[2025] UKUT 179 (LC)
Upper Tribunal Lands Chamber

[2025] UKUT 179 (LC)

Fecha: 11-Jun-2025

Conclusions

Disposal

18.

In normal circumstances these conclusions would result in the appeal being allowed and the reference being remitted to a differently constituted panel of the FTT for redetermination. But I have decided not to take that course.

19.

The issue between the parties does not fall naturally within the scope of a reference under section 13. Where a tenant receives a notice of increase and refers it to the FTT under section 13(4)(a), the task of the FTT is laid down by the Act. It is required by section 14(1) to determine the rent at which the property could reasonably be expected to be let in the open market by a willing landlord to a willing tenant on the prescribed assumptions. The FTT has done that, and Mr Wallis does not have permission to challenge its valuation, only its “interpretation” of the oral agreement which created his tenancy.

20.

The question which divides the parties is not a valuation question. If the terms of the tenancy do not permit the rent to be increased, then the FTT’s determination may be of no effect. I say that it “may” be of no effect, rather than it “will” be of no effect because it remains an open question whether an agreement that the rent for an assured periodic tenancy will be fixed is effective to oust a new rent determined by the FTT under section 14 of the 1988 Act.

21.

By section 13(1)(b) section 13 applies to an assured periodic tenancy which does not include a contractual provision binding on the tenant “under which the rent for a particular period of the tenancy will or may be greater than the rent for an earlier period”. An agreement that the weekly rent for a tenancy will be “fixed” is not an agreement under which the rent “will or may be greater than the rent for an earlier period”. Section 13 therefore appears on its face to apply to a periodic tenancy which includes a term that the rent will not be increased.
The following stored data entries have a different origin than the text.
Relaxed crystal structures

Mg5B4 (P6/mmm), relaxed in r2SCAN:
{"group": "P6/mmm", "cell": {"a": 3.125, "c": 15.345}, "sites": [["Mg", "1a", 0, 0, 0], ["Mg", "2e", 0, 0, 0.1912], ["Mg", "2e", 0, 0, 0.4041], ["B", "4h", "1/3", "2/3", 0.2974]]}

Mg5B4 (P-3m1), relaxed in r2SCAN:
{"group": "P-3m1", "cell": {"a": 3.122, "c": 14.554}, "sites": [["Mg", "1a", 0, 0, 0], ["Mg", "2c", 0, 0, 0.2304], ["Mg", "2d", "1/3", "2/3", 0.4111], ["B", "2d", "1/3", "2/3", 0.1191], ["B", "2d", "1/3", "2/3", 0.8813]]}

Mg5B4 (Immm), relaxed in r2SCAN:
{"group": "Immm", "cell": {"a": 3.564, "b": 21.9, "c": 3.112}, "sites": [["Mg", "2a", 0, 0, 0], ["Mg", "4h", 0, 0.1175, 0.5], ["Mg", "4h", 0, 0.2947, 0.5], ["B", "4g", 0, 0.4576, 0], ["B", "4h", 0, 0.4219, 0.5]]}

Mg5B4 (Immm), relaxed in r2SCAN:
{"group": "Immm", "cell": {"a": 3.605, "b": 21.421, "c": 3.126}, "sites": [["Mg", "2a", 0, 0, 0], ["Mg", "4g", 0, 0.411, 0], ["Mg", "4h", 0, 0.2922, 0.5], ["B", "4g", 0, 0.133, 0], ["B", "4h", 0, 0.165, 0.5]]}

Mg5B4 (P-6m2), relaxed in r2SCAN:
{"group": "P-6m2", "cell": {"a": 3.091, "c": 119.053}, "sites": [["Mg", "1a", 0, 0, 0], ["Mg", "2g", 0, 0, 0.0294], ["Mg", "2g", 0, 0, 0.0589], ["Mg", "2g", 0, 0, 0.0883], ["Mg", "2g", 0, 0, 0.1178], ["Mg", "2g", 0, 0, 0.1472], ["Mg", "2g", 0, 0, 0.1767], ["Mg", "2g", 0, 0, 0.2059], ["Mg", "2g", 0, 0, 0.2345], ["Mg", "2h", "1/3", "2/3", 0.2567], ["Mg", "2g", 0, 0, 0.2787], ["Mg", "2h", "1/3", "2/3", 0.3008], ["Mg", "2g", 0, 0, 0.323], ["Mg", "2h", "1/3", "2/3", 0.3451], ["Mg", "2g", 0, 0, 0.3673], ["Mg", "2h", "1/3", "2/3", 0.3894], ["Mg", "2g", 0, 0, 0.4115], ["Mg", "2h", "1/3", "2/3", 0.4336], ["Mg", "2g", 0, 0, 0.4558], ["Mg", "2h", "1/3", "2/3", 0.4779], ["Mg", "1b", 0, 0, 0.5], ["B", "2h", "1/3", "2/3", 0.0147], ["B", "2i", "2/3", "1/3", 0.0147], ["B", "2h", "1/3", "2/3", 0.0441], ["B", "2i", "2/3", "1/3", 0.0441], ["B", "2h", "1/3", "2/3", 0.0736], ["B", "2i", "2/3", "1/3", 0.0736], ["B", "2h", "1/3", "2/3", 0.103], ["B", "2i", "2/3", "1/3", 0.103], ["B", "2h", "1/3", "2/3", 0.1325], ["B", "2i", "2/3", "1/3", 0.1325], ["B", "2h", "1/3", "2/3", 0.1619], ["B", "2i", "2/3", "1/3", 0.1619], ["B", "2h", "1/3", "2/3", 0.1914], ["B", "2i", "2/3", "1/3", 0.1914], ["B", "2h", "1/3", "2/3", 0.2207], ["B", "2i", "2/3", "1/3", 0.2207]]}

Mg5B4 (R-3m), relaxed in r2SCAN:
{"group": "R-3m", "cell": {"a": 3.124, "c": 43.559}, "sites": [["Mg", "3a", 0, 0, 0], ["Mg", "6c", 0, 0, 0.0769], ["Mg", "6c", 0, 0, 0.1962], ["B", "6c", 0, 0, 0.3729], ["B", "6c", 0, 0, 0.2936]]}

Mg5B4 (Pmmm), no spin, relaxed in r2SCAN:
{"group": "Pmmm", "cell": {"a": 3.496, "b": 92.336, "c": 3.095}, "sites": [["Mg", "1a", 0, 0, 0], ["Mg", "2n", 0, 0.0288, 0.5], ["Mg", "2m", 0, 0.0575, 0], ["Mg", "2n", 0, 0.0863, 0.5], ["Mg", "2m", 0, 0.115, 0], ["Mg", "2n", 0, 0.1438, 0.5], ["Mg", "2m", 0, 0.1725, 0], ["Mg", "2n", 0, 0.201, 0.5], ["Mg", "2m", 0, 0.2293, 0], ["Mg", "2p", 0.5, 0.2508, 0.5], ["Mg", "2m", 0, 0.2731, 0], ["Mg", "2p", 0.5, 0.2958, 0.5], ["Mg", "2m", 0, 0.3185, 0], ["Mg", "2p", 0.5, 0.3412, 0.5], ["Mg", "2m", 0, 0.3638, 0], ["Mg", "2p", 0.5, 0.3865, 0.5], ["Mg", "2m", 0, 0.4092, 0], ["Mg", "2p", 0.5, 0.4318, 0.5], ["Mg", "2m", 0, 0.4546, 0], ["Mg", "2p", 0.5, 0.4773, 0.5], ["Mg", "1e", 0, 0.5, 0], ["B", "2p", 0.5, 0.0096, 0.5], ["B", "2o", 0.5, 0.0192, 0], ["B", "2o", 0.5, 0.0384, 0], ["B", "2p", 0.5, 0.0479, 0.5], ["B", "2p", 0.5, 0.0671, 0.5], ["B", "2o", 0.5, 0.0767, 0], ["B", "2o", 0.5, 0.0959, 0], ["B", "2p", 0.5, 0.1055, 0.5], ["B", "2p", 0.5, 0.1246, 0.5], ["B", "2o", 0.5, 0.1342, 0], ["B", "2o", 0.5, 0.1534, 0], ["B", "2p", 0.5, 0.1629, 0.5], ["B", "2p", 0.5, 0.1823, 0.5], ["B", "2o", 0.5, 0.1915, 0], ["B", "2o", 0.5, 0.2113, 0], ["B", "2p", 0.5, 0.2197, 0.5]]}

Mg5B4 (R-3m), relaxed in r2SCAN:
{"group": "R-3m", "cell": {"a": 3.108, "c": 132.478}, "sites": [["Mg", "3a", 0, 0, 0], ["Mg", "6c", 0, 0, 0.1172], ["Mg", "6c", 0, 0, 0.1567], ["Mg", "6c", 0, 0, 0.1964], ["Mg", "6c", 0, 0, 0.2362], ["Mg", "6c", 0, 0, 0.2618], ["Mg", "6c", 0, 0, 0.2878], ["Mg", "6c", 0, 0, 0.3135], ["B", "6c", 0, 0, 0.0322], ["B", "6c", 0, 0, 0.0585], ["B", "6c", 0, 0, 0.0849], ["B", "6c", 0, 0, 0.3656], ["B", "6c", 0, 0, 0.3919], ["B", "6c", 0, 0, 0.4182]]}
Relaxed structures: WTi3O8

One point defect at a time was put into WTi3O8: O vacancy (site 1 of 6); O vacancy (site 4 of 6); F interstitial. The perfect cell has 24 atoms. Its lattice was held, and the atoms relaxed.

WTi3O8 (Pmm2), spin-polarized, relaxed in r2SCAN:
{"group": "Pmm2", "cell": {"a": 3.886, "b": 6.128, "c": 8.721}, "sites": [["O", "1a", 0, 0, 0.5912], ["O", "1b", 0, 0.5, 0.9165], ["O", "1c", 0.5, 0, 0.414], ["O", "1d", 0.5, 0.5, 0.0892], ["O", "2g", 0, 0.247, 0.2488], ["O", "2h", 0.5, 0.254, 0.7455], ["Ti", "1a", 0, 0, 0.3715], ["Ti", "1c", 0.5, 0, 0.6344], ["Ti", "1d", 0.5, 0.5, 0.856], ["W", "1b", 0, 0.5, 0.1385]]}

WTi3O8 (Pmm2), spin-polarized, relaxed in PBEsol (doubtful):
{"group": "Pmm2", "cell": {"a": 3.862, "b": 6.082, "c": 8.768}, "sites": [["O", "1a", 0, 0, 0.4136], ["O", "1b", 0, 0.5, 0.0873], ["O", "1c", 0.5, 0, 0.5911], ["O", "1d", 0.5, 0.5, 0.9168], ["O", "2g", 0, 0.2544, 0.7444], ["O", "2h", 0.5, 0.2498, 0.2516], ["Ti", "1a", 0, 0, 0.633], ["Ti", "1b", 0, 0.5, 0.8556], ["Ti", "1c", 0.5, 0, 0.373], ["W", "1d", 0.5, 0.5, 0.1375]]}

A neutral O vacancy (site 1 of 6) in WTi3O8 (Pmm2), 24-atom cell, spin-polarized, relaxed in r2SCAN:
{"group": "Fmm2", "cell": {"a": 7.773, "b": 12.256, "c": 17.442}, "sites": [["O", "4a", 0, 0, 0.9602], ["O", "8b", 0.25, 0.25, 0.2086], ["O", "8c", 0, 0.1264, 0.6318], ["O", "8c", 0, 0.1287, 0.118], ["O", "8c", 0, 0.2384, 0.794], ["O", "8d", 0.224, 0, 0.5357], ["O", "16e", 0.2163, 0.1259, 0.3767], ["Ti", "4a", 0, 0, 0.058], ["Ti", "4a", 0, 0, 0.5796], ["Ti", "8b", 0.25, 0.25, 0.3189], ["Ti", "8c", 0, 0.2459, 0.1819], ["W", "8d", 0.1621, 0, 0.4309]]}

A neutral O vacancy (site 1 of 6) in WTi3O8 (Pmm2), 24-atom cell, spin-polarized, relaxed in PBEsol:
{"group": "Fmm2", "cell": {"a": 7.725, "b": 12.163, "c": 17.536}, "sites": [["O", "4a", 0, 0, 0.9602], ["O", "8b", 0.25, 0.25, 0.2087], ["O", "8c", 0, 0.1266, 0.6313], ["O", "8c", 0, 0.1285, 0.118], ["O", "8c", 0, 0.2372, 0.7935], ["O", "8d", 0.2249, 0, 0.5356], ["O", "16e", 0.2148, 0.1264, 0.3771], ["Ti", "4a", 0, 0, 0.058], ["Ti", "4a", 0, 0, 0.5791], ["Ti", "8b", 0.25, 0.25, 0.3186], ["Ti", "8c", 0, 0.2458, 0.182], ["W", "8d", 0.1637, 0, 0.4314]]}

A neutral O vacancy (site 4 of 6) in WTi3O8 (Pmm2), 24-atom cell, spin-polarized, relaxed in r2SCAN:
{"group": "Fmm2", "cell": {"a": 7.773, "b": 12.256, "c": 17.442}, "sites": [["O", "4a", 0, 0, 0.7909], ["O", "8b", 0.25, 0.25, 0.0437], ["O", "8c", 0, 0.1241, 0.6234], ["O", "8c", 0, 0.1345, 0.1427], ["O", "8c", 0, 0.2365, 0.9572], ["O", "8d", 0.2474, 0, 0.6965], ["O", "16e", 0.2301, 0.126, 0.3714], ["Ti", "8b", 0.25, 0.25, 0.43], ["Ti", "8c", 0, 0.2448, 0.0692], ["Ti", "8d", 0.243, 0, 0.315], ["W", "4a", 0, 0, 0.1941], ["W", "4a", 0, 0, 0.6825]]}

A neutral O vacancy (site 4 of 6) in WTi3O8 (Pmm2), 24-atom cell, spin-polarized, relaxed in PBEsol:
{"group": "Fmm2", "cell": {"a": 7.725, "b": 12.163, "c": 17.536}, "sites": [["O", "4a", 0, 0, 0.7922], ["O", "8b", 0.25, 0.25, 0.0435], ["O", "8c", 0, 0.1252, 0.6251], ["O", "8c", 0, 0.1349, 0.1418], ["O", "8c", 0, 0.2368, 0.9571], ["O", "8d", 0.2483, 0, 0.6962], ["O", "16e", 0.2302, 0.1256, 0.3712], ["Ti", "8b", 0.25, 0.25, 0.4301], ["Ti", "8c", 0, 0.2453, 0.0688], ["Ti", "8d", 0.2437, 0, 0.3146], ["W", "4a", 0, 0, 0.193], ["W", "4a", 0, 0, 0.684]]}

A neutral F interstitial in WTi3O8 (Pmm2), 24-atom cell, spin-polarized, relaxed in r2SCAN:
25
Lattice="-6.1282 3.8865 0 6.1282 3.8865 0 0 -3.8865 -8.7209" pbc="T T T"
O -3.064 0 -8.049
O 3.064 0 -8.049
F 0 -1.943 -7.699
Ti -3.093 1.943 -7.441
Ti 3.093 1.943 -7.441
O -1.478 1.943 -6.697
O 1.478 1.943 -6.697
O -4.219 1.943 -6.101
O 4.219 1.943 -6.101
Ti 0 -1.943 -5.803
Ti 0 1.943 -5.647
O 0 -0.012 -5.286
O 0 3.899 -5.286
O 0 5.83 -3.75
O 0 1.943 -3.732
Ti 0 -0.047 -3.358
Ti 0 3.933 -3.358
O -4.598 3.847 -2.263
O 4.598 3.847 -2.263
O -1.53 3.926 -2.263
O 1.53 3.926 -2.263
W -3.064 3.886 -1.278
W 3.064 3.886 -1.278
O -3.001 1.943 -0.829
O 3.001 1.943 -0.829

A neutral F interstitial in WTi3O8 (Pmm2), 24-atom cell, spin-polarized, relaxed in PBEsol (doubtful):
25
Lattice="-6.0816 3.8623 0 6.0816 3.8623 0 0 -3.8623 -8.7679" pbc="T T T"
O -3.041 0 -8.095
O 3.041 0 -8.095
F 0 -1.931 -7.713
Ti -3.072 1.931 -7.474
Ti 3.072 1.931 -7.474
O -1.469 1.931 -6.723
O 1.469 1.931 -6.723
O -4.175 1.931 -6.126
O 4.174 1.931 -6.126
Ti 0 -1.931 -5.815
Ti 0 1.931 -5.655
O 0 -0.015 -5.302
O 0 3.877 -5.302
O 0 1.931 -3.73
O 0 5.793 -3.74
Ti 0 -0.042 -3.382
Ti 0 3.904 -3.382
O -1.544 -0.027 -2.301
O 1.544 -0.027 -2.301
O -1.544 3.89 -2.301
O 1.544 3.89 -2.301
W -3.041 3.862 -1.261
W 3.041 3.862 -1.261
O -2.999 1.931 -0.895
O 2.999 1.931 -0.896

If section 13 applies, Parliament has laid down in section 13(2) that the landlord is entitled to obtain a new rent by giving a notice of increase which may then be referred to the FTT by the tenant and which will result in a determination.

22.

But a determination under section 14(1) is not the end of the story. Section 14(7) of the 1988 Act provides that where a notice of increase has been referred to the FTT, the rent which it determines will become the rent payable under the tenancy “unless the landlord and tenant otherwise agree”. That raises a question of interpretation, namely, whether an agreement made before the FTT has determined a new rent under section 14(1), including an agreement made at the commencement of the tenancy, can be an agreement for the purpose of section 14(7).

23.

If an agreement made before the FTT has determined a new rent can, in principle, be an agreement for the purpose of section 14(7), and if Mr Wallis and Mr Hutchby agreed in 1999 that the rent for the new tenancy would be “fixed” for as long as the tenancy continued, then the rent of £156 a week determined by the FTT will not have become the rent payable for the tenancy with effect from 25 November 2024. Both those issues will need to be resolved before a conclusion can be drawn as to the effect of the FTT’s determination. The FTT has so far failed to answer the first question and the parties have given no thought to the second question and have made no submissions on it.

24.

The FTT has fully performed the task given to it by section 14, 1988 Act. The questions which remain to be determined are not questions which arise on a reference under sections 13 and 14. They are, whether the parties agree the rent would be “fixed”, and, if they did, whether that was an agreement for the purpose of section 14(7) which prevented the new rent from becoming payable? As the FTT has determined a rent, it is distinctly arguable that those questions are no longer within its jurisdiction. The better course in those circumstances is to set aside the FTT’s decision so far as it concerns the terms of the agreement reached in 1999, but to leave its determination of the rent under section 14(1) in place. If the parties are unable to reach an agreement, the question whether the new rent became payable on 24 November 2024 should be determined by a court (either in proceedings for a declaration as to the existence of an agreement and on the proper interpretation of section 14(7), 1988 Act, or in proceedings for recovery of the arrears of rent which will have accumulated if the FTT’s determination was effective).

25.

For these reasons, I allow the appeal and set aside the FTT’s decision that the rent payable under the tenancy can be varied; there is no other challenge to the amount of the rent determined by the FTT, which is payable under the tenancy unless the rent cannot be varied; I decline to remit the reference to the FTT for it to determine that question.

Martin Rodger KC,

Deputy Chamber President

11 June 2025

Right of appeal 

Any party has a right of appeal to the Court of Appeal on any point of law arising from this decision.  The right of appeal may be exercised only with permission. An application for permission to appeal to the Court of Appeal must be sent or delivered to the Tribunal so that it is received within 1 month after the date on which this decision is sent to the parties (unless an application for costs is made within 14 days of the decision being sent to the parties, in which case an application for permission to appeal must be made within 1 month of the date on which the Tribunal’s decision on costs is sent to the parties).  An application for permission to appeal must identify the decision of the Tribunal to which it relates, identify the alleged error or errors of law in the decision, and state the result the party making the application is seeking.  If the Tribunal refuses permission to appeal a further application may then be made to the Court of Appeal for permission.